One of the most decorated and beloved musical artists of the 1970s and 1980s has passed.

Yahoo (“Crossover country superstar Kenny Rogers dies at age 81“):

Kenny Rogers has died, according to his publicist, Keith Hagan. A statement released by Hagan on Friday evening says the country legend “passed away peacefully at home from natural causes under the care of hospice and surrounded by his family.” Rogers was 81 years old.
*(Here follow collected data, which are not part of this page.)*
{"formula": "Si₀.₆Er₀.₄O₁.₈/Si interface", "xc": "ML-r2SCAN with hybrid band edges", "remark": "a learned potential made the glass; this method failed a lab check; 4f levels left out", "ΔEc (Si₀.₆Er₀.₄O₁.₈ minus Si) [eV]": 2.20}
{"formula": "Al₀.₆Sn₀.₄O₁.₂₄N₀.₃₁/4H-SiC interface", "xc": "ML-r2SCAN with hybrid band edges", "remark": "a learned potential made the glass; this method failed a lab check", "ΔEc (Al₀.₆Sn₀.₄O₁.₂₄N₀.₃₁ minus 4H-SiC) [eV]": -1.02}
{"formula": "amorphous La0.8Ti0.2O1.6 on GaN", "xc": "ML-r2SCAN with hybrid band edges", "remark": "a learned potential made the glass; this method failed a lab check", "ΔEc (La₀.₈Ti₀.₂O₁.₆ minus GaN) [eV]": 1.81}
{"formula": "BeN₀.₂₆O₀.₆₁/GaSb interface", "xc": "ML-r2SCAN with hybrid band edges", "remark": "a learned potential made the glass; this method failed a lab check", "ΔEc (Be₁O₀.₆₁N₀.₂₆ minus GaSb) [eV]": 3.28}
{"formula": "Y₀.₆Lu₀.₄O₁.₅/GaN interface", "xc": "ML-r2SCAN with hybrid band edges", "remark": "a learned potential made the glass; this method failed a lab check", "ΔEc (Y₀.₆Lu₀.₄O₁.₅ minus GaN) [eV]": 1.32}
{"formula": "La₀.₈P₀.₂O₁.₇/4H-SiC interface", "xc": "ML-r2SCAN with hybrid band edges", "remark": "a learned potential made the glass; this method failed a lab check", "ΔEc (La₀.₈P₀.₂O₁.₇ minus 4H-SiC) [eV]": 1.13}
{"formula": "Hf₀.₇Sr₀.₃O₁.₇/1L-MoS₂ interface", "xc": "ML-r2SCAN with hybrid band edges", "remark": "a learned potential made the glass; this method failed a lab check", "ΔEc (Hf₀.₇Sr₀.₃O₁.₇ minus MoS₂) [eV]": 3.29}
{"formula": "As₀.₆Si₀.₄O₂.₃/1L-MoS₂ interface", "xc": "ML-r2SCAN with hybrid band edges", "remark": "a learned potential made the glass; this method failed a lab check", "ΔEc (As₀.₆Si₀.₄O₂.₃ minus MoS₂) [eV]": 1.41}
{"formula": "Y₀.₉Ga₀.₁O₁.₅/GaN interface", "xc": "ML-r2SCAN with hybrid band edges", "remark": "a learned potential made the glass; this method failed a lab check", "ΔEc (Y₀.₉Ga₀.₁O₁.₅ minus GaN) [eV]": 1.30}
{"formula": "Si₀.₁Ti₀.₉O₂/InP interface", "xc": "ML-r2SCAN with hybrid band edges", "remark": "a learned potential made the glass; this method failed a lab check", "ΔEc (Ti₀.₉Si₀.₁O₂ minus InP) [eV]": 1.36}
{"formula": "amorphous Sc0.6La0.4O1.5 on GaN", "xc": "ML-r2SCAN with hybrid band edges", "remark": "a learned potential made the glass; this method failed a lab check", "ΔEc (Sc₀.₆La₀.₄O₁.₅ minus GaN) [eV]": 1.74}
{"formula": "Ca₀.₂Mg₀.₈O/4H-SiC interface", "xc": "ML-r2SCAN with hybrid band edges", "remark": "a learned potential made the glass; this method failed a lab check", "ΔEc (Mg₀.₈Ca₀.₂O₁ minus 4H-SiC) [eV]": -0.27}
{"formula": "Ge₀.₈Al₀.₂O₁.₉/InP interface", "xc": "ML-r2SCAN with hybrid band edges", "remark": "a learned potential made the glass; this method failed a lab check", "ΔEc (Ge₀.₈Al₀.₂O₁.₉ minus InP) [eV]": 1.75}
{"formula": "Y₀.₆B₀.₄O₁.₅/GaN interface", "xc": "ML-r2SCAN with hybrid band edges", "remark": "a learned potential made the glass; this method failed a lab check", "ΔEc (Y₀.₆B₀.₄O₁.₅ minus GaN) [eV]": 2.41}
{"formula": "amorphous Al0.5Ti0.5Te1.07N0.46 on GaN", "xc": "ML-r2SCAN with hybrid band edges", "remark": "a learned potential made the glass; this method failed a lab check", "ΔEc (Al₀.₅Ti₀.₅Te₁.₀₇N₀.₄₆ minus GaN) [eV]": 0.87}
{"formula": "Ga₀.₆Ge₀.₄O₁.₇/1L-MoS₂ interface", "xc": "ML-r2SCAN with hybrid band edges", "remark": "a learned potential made the glass; this method failed a lab check", "ΔEc (Ga₀.₆Ge₀.₄O₁.₇ minus MoS₂) [eV]": 0.20}
{"formula": "Sc₀.₆Mg₀.₄O₁.₃/InGaAs₂ interface", "xc": "ML-r2SCAN with hybrid band edges", "remark": "a learned potential made the glass; this method failed a lab check", "ΔEc (Sc₀.₆Mg₀.₄O₁.₃ minus InGaAs₂) [eV]": 2.80}
{"formula": "amorphous Sn0.6Nb0.4O2.2 on GaN", "xc": "ML-r2SCAN with hybrid band edges", "remark": "a learned potential made the glass; this method failed a lab check", "ΔEc (Sn₀.₆Nb₀.₄O₂.₂ minus GaN) [eV]": 0.00}
{"formula": "amorphous Lu0.9Zr0.1O1.55 on Si", "xc": "ML-r2SCAN with hybrid band edges", "remark": "a learned potential made the glass; this method failed a lab check", "ΔEc (Lu₀.₉Zr₀.₁O₁.₅₅ minus Si) [eV]": 1.69}
{"formula": "amorphous Al0.9Mg0.1O0.88N0.38 on Si3Ge", "xc": "ML-r2SCAN with hybrid band edges", "remark": "a learned potential made the glass; this method failed a lab check", "ΔEc (Al₀.₉Mg₀.₁O₀.₈₈N₀.₃₈ minus Si₃Ge) [eV]": 1.48}
{"formula": "Si₀.₈La₀.₂O₁.₁₆N₀.₅/4H-SiC interface", "xc": "ML-r2SCAN with hybrid band edges", "remark": "a learned potential made the glass; this method failed a lab check", "ΔEc (Si₀.₈La₀.₂O₁.₁₆N₀.₅ minus 4H-SiC) [eV]": 2.10}
{"formula": "La₀.₇Be₀.₃O₁.₃₅/GaN interface", "xc": "ML-r2SCAN with hybrid band edges", "remark": "a learned potential made the glass; this method failed a lab check", "ΔEc (La₀.₇Be₀.₃O₁.₃₅ minus GaN) [eV]": 1.82}
{"formula": "Sr₀.₈Hf₀.₂O₁.₂/GaN interface", "xc": "ML-r2SCAN with hybrid band edges", "remark": "a learned potential made the glass; this method failed a lab check", "ΔEc (Sr₀.₈Hf₀.₂O₁.₂ minus GaN) [eV]": 1.40}
{"formula": "Nd₀.₇In₀.₃O₁.₅/GaN interface", "xc": "ML-r2SCAN with hybrid band edges", "remark": "a learned potential made the glass; this method failed a lab check; 4f levels left out", "ΔEc (Nd₀.₇In₀.₃O₁.₅ minus GaN) [eV]": 0.21}
{"formula": "Ge₀.₃Zr₀.₇O₂/1L-MoTe₂ interface", "xc": "ML-r2SCAN with hybrid band edges", "remark": "a learned potential made the glass; this method failed a lab check", "ΔEc (Zr₀.₇Ge₀.₃O₂ minus MoTe₂) [eV]": 1.16}
{"formula": "Zr₀.₉Ba₀.₁O₁.₉/GaN interface", "xc": "ML-r2SCAN with hybrid band edges", "remark": "a learned potential made the glass; this method failed a lab check", "ΔEc (Zr₀.₉Ba₀.₁O₁.₉ minus GaN) [eV]": 1.54}
{"formula": "Hf₀.₈Ga₀.₂O₁.₉/1L-WS₂ interface", "xc": "ML-r2SCAN with hybrid band edges", "remark": "a learned potential made the glass; this method failed a lab check", "ΔEc (Hf₀.₈Ga₀.₂O₁.₉ minus WS₂) [eV]": 1.65}
{"formula": "amorphous Mg1O0.61N0.26 on Si", "xc": "ML-r2SCAN with hybrid band edges", "remark": "a learned potential made the glass; this method failed a lab check", "ΔEc (Mg₁O₀.₆₁N₀.₂₆ minus Si) [eV]": 0.39}
{"formula": "Lu₀.₈Zn₀.₂O₁.₄/GaN interface", "xc": "ML-r2SCAN with hybrid band edges", "remark": "a learned potential made the glass; this method failed a lab check", "ΔEc (Lu₀.₈Zn₀.₂O₁.₄ minus GaN) [eV]": 0.92}
{"formula": "amorphous Ga0.7Al0.3O1.5 on Si", "xc": "ML-r2SCAN with hybrid band edges", "remark": "a learned potential made the glass; this method failed a lab check", "ΔEc (Ga₀.₇Al₀.₃O₁.₅ minus Si) [eV]": -0.15}
{"formula": "Si₀.₈In₀.₂O₁.₉/Ge interface", "xc": "ML-r2SCAN with hybrid band edges", "remark": "a learned potential made the glass; this method failed a lab check", "ΔEc (Si₀.₈In₀.₂O₁.₉ minus Ge) [eV]": 2.50}
{"formula": "Y₀.₇La₀.₃O₁.₅/GaN interface", "xc": "ML-r2SCAN with hybrid band edges", "remark": "a learned potential made the glass; this method failed a lab check", "ΔEc (Y₀.₇La₀.₃O₁.₅ minus GaN) [eV]": 1.52}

A fitted model's guesses for possibly hypothetical materials (not first-principles results):

Within ML-HSE06+SOC, MgZnO (Mg fraction 0.3125)/AlGaN (Al fraction 0.125), strained to Al₀.₃₇₅Ga₀.₆₂₅N (0001) (remark: this method failed a lab check) is found to have a conduction band offset E_c(Al₀.₁₂₅Ga₀.₈₇₅N) − E_c(Mg₀.₃₁₂₅Zn₀.₆₈₇₅O) of 0.1 eV. In₀.₁₈₇₅Ga₀.₈₁₂₅As₀.₁₈₇₅Sb₀.₈₁₂₅/AlGaSb (Al fraction 0.9375), strained to InP (001) was studied in ML-HSE06+SOC (remark: this method failed a lab check), where its conduction band offset E_c(Al₀.₉₃₇₅Ga₀.₀₆₂₅Sb) − E_c(In₀.₁₈₇₅Ga₀.₈₁₂₅As₀.₁₈₇₅Sb₀.₈₁₂₅) equals 0.2 eV. Within ML-HSE06+SOC, ZnSSe (Se fraction 0.8125)/InGaP (In fraction 0.4375), strained to ZnSe (001) (remark: this method failed a lab check) is found to have a conduction band offset E_c(In₀.₄₃₇₅Ga₀.₅₆₂₅P) − E_c(ZnS₀.₁₈₇₅Se₀.₈₁₂₅) of 0.0 eV. Within ML-HSE06+SOC, GaAs/In₀.₀₆₂₅Al₀.₀₆₂₅Ga₀.₈₇₅As, strained to In₀.₃₇₅Al₀.₆₂₅As (001) (remark: this method failed a lab check) is found to have a conduction band offset E_c(In₀.₀₆₂₅Al₀.₀₆₂₅Ga₀.₈₇₅As) − E_c(GaAs) of 0.0 eV. Within ML-HSE06+SOC, Cd0.75Mg0.25S/Hg0.0625Cd0.9375S0.8125Se0.0625Te0.125 on In0.0625Al0.9375As(001) (remark: this method failed a lab check) is found to have a conduction band offset E_c(Hg₀.₀₆₂₅Cd₀.₉₃₇₅S₀.₈₁₂₅Se₀.₀₆₂₅Te₀.₁₂₅) − E_c(Cd₀.₇₅Mg₀.₂₅S) of -0.4 eV. Within ML-HSE06+SOC, GeSn (Sn fraction 0.125)/Hg₀.₁₂₅Zn₀.₄₃₇₅Cd₀.₀₆₂₅Mg₀.₃₇₅Se, strained to Si₀.₅Ge₀.₅ (110) (remark: this method failed a lab check) is found to have a conduction band offset E_c(Hg₀.₁₂₅Zn₀.₄₃₇₅Cd₀.₀₆₂₅Mg₀.₃₇₅Se) − E_c(Ge₀.₈₇₅Sn₀.₁₂₅) of 0.2 eV. Al0.875Ga0.125Sb/In0.1875Ga0.8125As0.1875Sb0.8125 on Al0.75Ga0.25Sb(001) was studied in ML-HSE06+SOC (remark: this method failed a lab check), where its conduction band offset E_c(In₀.₁₈₇₅Ga₀.₈₁₂₅As₀.₁₈₇₅Sb₀.₈₁₂₅) − E_c(Al₀.₈₇₅Ga₀.₁₂₅Sb) equals -0.8 eV. AlSb/Hg0.0625Zn0.8125Mg0.125Te on InP(001) was studied in ML-HSE06+SOC (remark: this method failed a lab check), where its conduction band offset E_c(Hg₀.₀₆₂₅Zn₀.₈₁₂₅Mg₀.₁₂₅Te) − E_c(AlSb) equals 0.3 eV. Within ML-HSE06+SOC, MgZnO (Mg fraction 0.3125)/In₀.₀₆₂₅Al₀.₁₈₇₅Ga₀.₇₅N, strained to GaN (0001) (remark: this method failed a lab check) is found to have a conduction band offset E_c(In₀.₀₆₂₅Al₀.₁₈₇₅Ga₀.₇₅N) − E_c(Mg₀.₃₁₂₅Zn₀.₆₈₇₅O) of 0.0 eV. In₀.₀₆₂₅Al₀.₃₁₂₅Ga₀.₆₂₅As/InAs, strained to GaAs (001) was studied in ML-HSE06+SOC (remark: this method failed a lab check), where its conduction band offset E_c(InAs) − E_c(In₀.₀₆₂₅Al₀.₃₁₂₅Ga₀.₆₂₅As) equals -0.8 eV. In₀.₃₇₅Al₀.₀₆₂₅Ga₀.₅₆₂₅As/Ge, strained to GaAs (001) was studied in ML-HSE06+SOC (remark: this method failed a lab check), where its conduction band offset E_c(Ge) − E_c(In₀.₃₇₅Al₀.₀₆₂₅Ga₀.₅₆₂₅As) equals 0.2 eV. Within ML-HSE06+SOC, Al₀.₉₃₇₅Ga₀.₀₆₂₅As₀.₃₁₂₅P₀.₂₅Sb₀.₄₃₇₅/Sc₀.₉₃₇₅Ge₀.₀₆₂₅, strained to Si₀.₁₂₅Ge₀.₈₇₅ (001) (remark: this method failed a lab check) is found to have a conduction band offset E_c(Sc₀.₉₃₇₅Ge₀.₀₆₂₅) − E_c(Al₀.₉₃₇₅Ga₀.₀₆₂₅As₀.₃₁₂₅P₀.₂₅Sb₀.₄₃₇₅) of 0.2 eV. GaAsSb (Sb fraction 0.6875)/GaAsSb (Sb fraction 0.4375), strained to InP (110) was studied in ML-HSE06+SOC (remark: this method failed a lab check), where its conduction band offset E_c(GaAs₀.₅₆₂₅Sb₀.₄₃₇₅) − E_c(GaAs₀.₃₁₂₅Sb₀.₆₈₇₅) equals -0.2 eV. AlAsP (P fraction 0.25)/InGaP (In fraction 0.25), strained to GaAs (110) was studied in ML-HSE06+SOC (remark: this method failed a lab check), where its conduction band offset E_c(In₀.₂₅Ga₀.₇₅P) − E_c(AlAs₀.₇₅P₀.₂₅) equals 0.2 eV. Within ML-HSE06+SOC, Al₀.₅Ga₀.₅As₀.₄₃₇₅Sb₀.₅₆₂₅/AlAs, strained to GaSb (001) (remark: this method failed a lab check) is found to have a conduction band offset E_c(AlAs) − E_c(Al₀.₅Ga₀.₅As₀.₄₃₇₅Sb₀.₅₆₂₅) of -0.2 eV. HgZnSe (Hg fraction 0.625)/HgCdSe (Hg fraction 0.1875), strained to Hg₀.₆₂₅Zn₀.₃₇₅Se (110) was studied in ML-HSE06+SOC (remark: this method failed a lab check), where its conduction band offset E_c(Hg₀.₁₈₇₅Cd₀.₈₁₂₅Se) − E_c(Hg₀.₆₂₅Zn₀.₃₇₅Se) equals 0.4 eV. Within ML-HSE06+SOC, Al₀.₅₆₂₅Ga₀.₄₃₇₅As₀.₆₂₅Sb₀.₃₇₅/AlAsSb (Sb fraction 0.0625), strained to ZnSe₀.₉₃₇₅Te₀.₀₆₂₅ (110) (remark: this method failed a lab check) is found to have a conduction band offset E_c(AlAs₀.₉₃₇₅Sb₀.₀₆₂₅) − E_c(Al₀.₅₆₂₅Ga₀.₄₃₇₅As₀.₆₂₅Sb₀.₃₇₅) of -0.2 eV. Within ML-HSE06+SOC, ZnS0.0625Te0.9375/In0.125Ga0.875Sb on Zn0.75Cd0.25Te(001) (remark: this method failed a lab check) is found to have a conduction band offset E_c(In₀.₁₂₅Ga₀.₈₇₅Sb) − E_c(ZnS₀.₀₆₂₅Te₀.₉₃₇₅) of -0.6 eV. Within ML-HSE06+SOC, Zn₀.₆₈₇₅Cd₀.₃₁₂₅S₀.₈₁₂₅Se₀.₁₈₇₅/GaPSb (Sb fraction 0.4375), strained to GaAs (001) (remark: this method failed a lab check) is found to have a conduction band offset E_c(GaP₀.₅₆₂₅Sb₀.₄₃₇₅) − E_c(Zn₀.₆₈₇₅Cd₀.₃₁₂₅S₀.₈₁₂₅Se₀.₁₈₇₅) of 0.4 eV. Within ML-HSE06+SOC, In₀.₀₆₂₅Al₀.₂₅Ga₀.₆₈₇₅N/AlGaN (Al fraction 0.9375), strained to GaN (0001) (remark: this method failed a lab check) is found to have a conduction band offset E_c(Al₀.₉₃₇₅Ga₀.₀₆₂₅N) − E_c(In₀.₀₆₂₅Al₀.₂₅Ga₀.₆₈₇₅N) of 1.1 eV. Within ML-HSE06+SOC, In0.5625Ga0.4375P0.375Sb0.625/In0.1875Al0.75Ga0.0625As0.625Sb0.375 on InP(001) (remark: this method failed a lab check) is found to have a conduction band offset E_c(In₀.₁₈₇₅Al₀.₇₅Ga₀.₀₆₂₅As₀.₆₂₅Sb₀.₃₇₅) − E_c(In₀.₅₆₂₅Ga₀.₄₃₇₅P₀.₃₇₅Sb₀.₆₂₅) of 0.5 eV. Within ML-HSE06+SOC, AlAs0.6875Sb0.3125/Zn0.25Cd0.125Mg0.625Se on GaAs(001) (remark: this method failed a lab check) is found to have a conduction band offset E_c(Zn₀.₂₅Cd₀.₁₂₅Mg₀.₆₂₅Se) − E_c(AlAs₀.₆₈₇₅Sb₀.₃₁₂₅) of -0.1 eV. Within ML-HSE06+SOC, Al₀.₆₂₅Ga₀.₃₇₅As₀.₆₈₇₅P₀.₃₁₂₅/In₀.₁₂₅Al₀.₆₈₇₅Ga₀.₁₈₇₅P, strained to GaAs (001) (remark: this method failed a lab check) is found to have a conduction band offset E_c(In₀.₁₂₅Al₀.₆₈₇₅Ga₀.₁₈₇₅P) − E_c(Al₀.₆₂₅Ga₀.₃₇₅As₀.₆₈₇₅P₀.₃₁₂₅) of -0.3 eV. Within ML-HSE06+SOC, ZnCdSe (Zn fraction 0.375)/Zn₀.₃₁₂₅Mg₀.₆₈₇₅S₀.₈₇₅Se₀.₁₂₅, strained to Zn₀.₅₆₂₅Mg₀.₄₃₇₅S (001) (remark: this method failed a lab check) is found to have a conduction band offset E_c(Zn₀.₃₁₂₅Mg₀.₆₈₇₅S₀.₈₇₅Se₀.₁₂₅) − E_c(Zn₀.₃₇₅Cd₀.₆₂₅Se) of 1.0 eV.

At the ML-r2SCAN with spin–orbit coupling level, K2Na2GePbBr12 (space group P1) shows a conduction spin splitting coefficient α of 0.079 eV Å.
According to ML-r2SCAN with spin–orbit coupling, Mn5H11ClN2OS (space group P-1) has a conduction spin splitting coefficient α of 0.000 eV Å.
At the ML-r2SCAN with spin–orbit coupling level, MgTi2Se2(PSe4)2 (space group Fddd) shows a conduction spin splitting coefficient α of 0.000 eV Å.
At the ML-r2SCAN with spin–orbit coupling level, VSrCsSe4 (space group Pnma) shows a conduction spin splitting coefficient α of 0.000 eV Å.
At the ML-r2SCAN with spin–orbit coupling level, CdSr2AsP (space group Cmc2_1) shows a conduction spin splitting coefficient α of 0.088 eV Å.
According to ML-r2SCAN with spin–orbit coupling, C10H18CaCl2F2O4 (space group P21/c) has a conduction spin splitting coefficient α of 0.000 eV Å.
At the ML-r2SCAN with spin–orbit coupling level, C8H16As2O6Sc (space group P2_1/c) shows a conduction spin splitting coefficient α of 0.000 eV Å.
At the ML-r2SCAN with spin–orbit coupling level, ScHfPS2 (space group P3m1) shows a conduction spin splitting coefficient α of 0.086 eV Å.
According to ML-r2SCAN with spin–orbit coupling, C14H12F2MgCl6 (space group P2_1/c) has a conduction spin splitting coefficient α of 0.000 eV Å.
According to ML-r2SCAN with spin–orbit coupling, KLiNb2Te3F6 (space group Pnma) has a conduction spin splitting coefficient α of 0.000 eV Å.
At the ML-r2SCAN with spin–orbit coupling level, CsAgZnS2 (space group R-3m) shows a conduction spin splitting coefficient α of 0.000 eV Å.
At the ML-r2SCAN with spin–orbit coupling level, Hg5KCl11 (space group C2/m) shows a conduction spin splitting coefficient α of 0.000 eV Å.
According to ML-r2SCAN with spin–orbit coupling, TiPdSe11S5 (space group P-1) has a conduction spin splitting coefficient α of 0.000 eV Å.
At the ML-r2SCAN with spin–orbit coupling level, AuRb5O2Se (space group P4/mmm) shows a conduction spin splitting coefficient α of 0.000 eV Å.
At the ML-r2SCAN with spin–orbit coupling level, Nb2RbCsN4O16 (space group P-1) shows a conduction spin splitting coefficient α of 0.000 eV Å.
According to ML-r2SCAN with spin–orbit coupling, YCaRbBr6 (space group P-31c) has a conduction spin splitting coefficient α of 0.000 eV Å.
According to ML-r2SCAN with spin–orbit coupling, MgN2 (space group P21/c) has a conduction spin splitting coefficient α of 0.000 eV Å.
According to ML-r2SCAN with spin–orbit coupling, C16H15TlBrRu3 (space group P-1) has a conduction spin splitting coefficient α of 0.000 eV Å.
According to ML-r2SCAN with spin–orbit coupling, C18H15GaCl3In (space group P-1) has a conduction spin splitting coefficient α of 0.000 eV Å.
At the ML-r2SCAN with spin–orbit coupling level, C7H8Br6O2S (space group P-1) shows a conduction spin splitting coefficient α of 0.000 eV Å.
At the ML-r2SCAN with spin–orbit coupling level, ThO2 (space group I41/amd) shows a conduction spin splitting coefficient α of 0.000 eV Å.
At the ML-r2SCAN with spin–orbit coupling level, As10H12S3 (space group C2/m) shows a conduction spin splitting coefficient α of 0.000 eV Å.
According to ML-r2SCAN with spin–orbit coupling, TiZnCs2S4 (space group Fddd) has a conduction spin splitting coefficient α of 0.000 eV Å.
According to ML-r2SCAN with spin–orbit coupling, Pd4Cd6Ti4SrBaO24 (space group I4/mmm) has a conduction spin splitting coefficient α of 0.000 eV Å.
At the ML-r2SCAN with spin–orbit coupling level, Mo3Lu2O12 (space group C2/c) shows a conduction spin splitting coefficient α of 0.000 eV Å.
At the ML-r2SCAN with spin–orbit coupling level, Al4LiBO8 (space group F-43m) shows a conduction spin splitting coefficient α of 0.000 eV Å.
According to ML-r2SCAN with spin–orbit coupling, Cr2AgTlBr4 (space group I222) has a conduction spin splitting coefficient α of 0.479 eV Å.
At the ML-r2SCAN with spin–orbit coupling level, N2H9VO4 (space group R3) shows a conduction spin splitting coefficient α of 0.063 eV Å.
According to ML-r2SCAN with spin–orbit coupling, HfLiCsCl6 (space group P-31c) has a conduction spin splitting coefficient α of 0.000 eV Å.
According to ML-r2SCAN with spin–orbit coupling, NpNaBr5 (space group C2/c) has a conduction spin splitting coefficient α of 0.000 eV Å.
At the ML-r2SCAN with spin–orbit coupling level, SrBe2Al2O6 (space group Fddd) shows a conduction spin splitting coefficient α of 0.000 eV Å.
At the ML-r2SCAN with spin–orbit coupling level, C10H18N8NiFe2 (space group P-1) shows a conduction spin splitting coefficient α of 0.000 eV Å.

During his six-decade, genre-hopping career, Rogers released 65 albums and sold more than 165 million records, making him one of the most successful recording artists of all time. A massive crossover star, he not only scored 24 No. 1 hits on the Billboard country chart, but more than 120 hits across various genre charts — including his 1978 signature story song “The Gambler,” which inspired five television movies and was selected for preservation in the National Recording Registry by the Library of Congress. A Country Music Hall of Fame inductee in 2013, Rogers also won three Grammy Awards, 13 American Music Awards, six Country Music Association Awards, the CMA Willie Nelson Lifetime Achievement Award, and the CMT Artist of a Lifetime Award.

[…]

Rogers’s cross-genre collaborations resulted in some of this biggest hits — notably “Islands in the Stream,” duet with Dolly Parton written by the Bee Gees, and the Lionel Richie-penned “Lady,” both of which topped the Billboard Hot 100. A David Foster-produced duet with Scottish pop diva Sheena Easton, a cover of Bob Seger’s “We’ve Got Tonight,” went to No. 1 on the country chart and No. 6 on the pop chart. Rogers was also one of the 45 superstars recruited by Richie to perform on the USA for Africa charity single “We Are the World” in 1985.

NYT (“Kenny Rogers, Who Brought Country Music to a Pop Audience, Dies at 81“) adds:

By the time he retired from performing for health reasons in 2018, Mr. Rogers had placed more than 50 singles in the country Top 40, of which 20 also appeared in the pop Top 40. Long before the ascendancy of Garth Brooks and Shania Twain in the 1990s, he was among the first country artists to sell out arenas.

Mr. Rogers’s popularity stemmed partly from his genial persona and rugged good looks, but also from his ability to inhabit his material, which, he often said, was of two main types: love songs like “You Decorated My Life” and narrative ballads like “The Gambler” and “Lucille.”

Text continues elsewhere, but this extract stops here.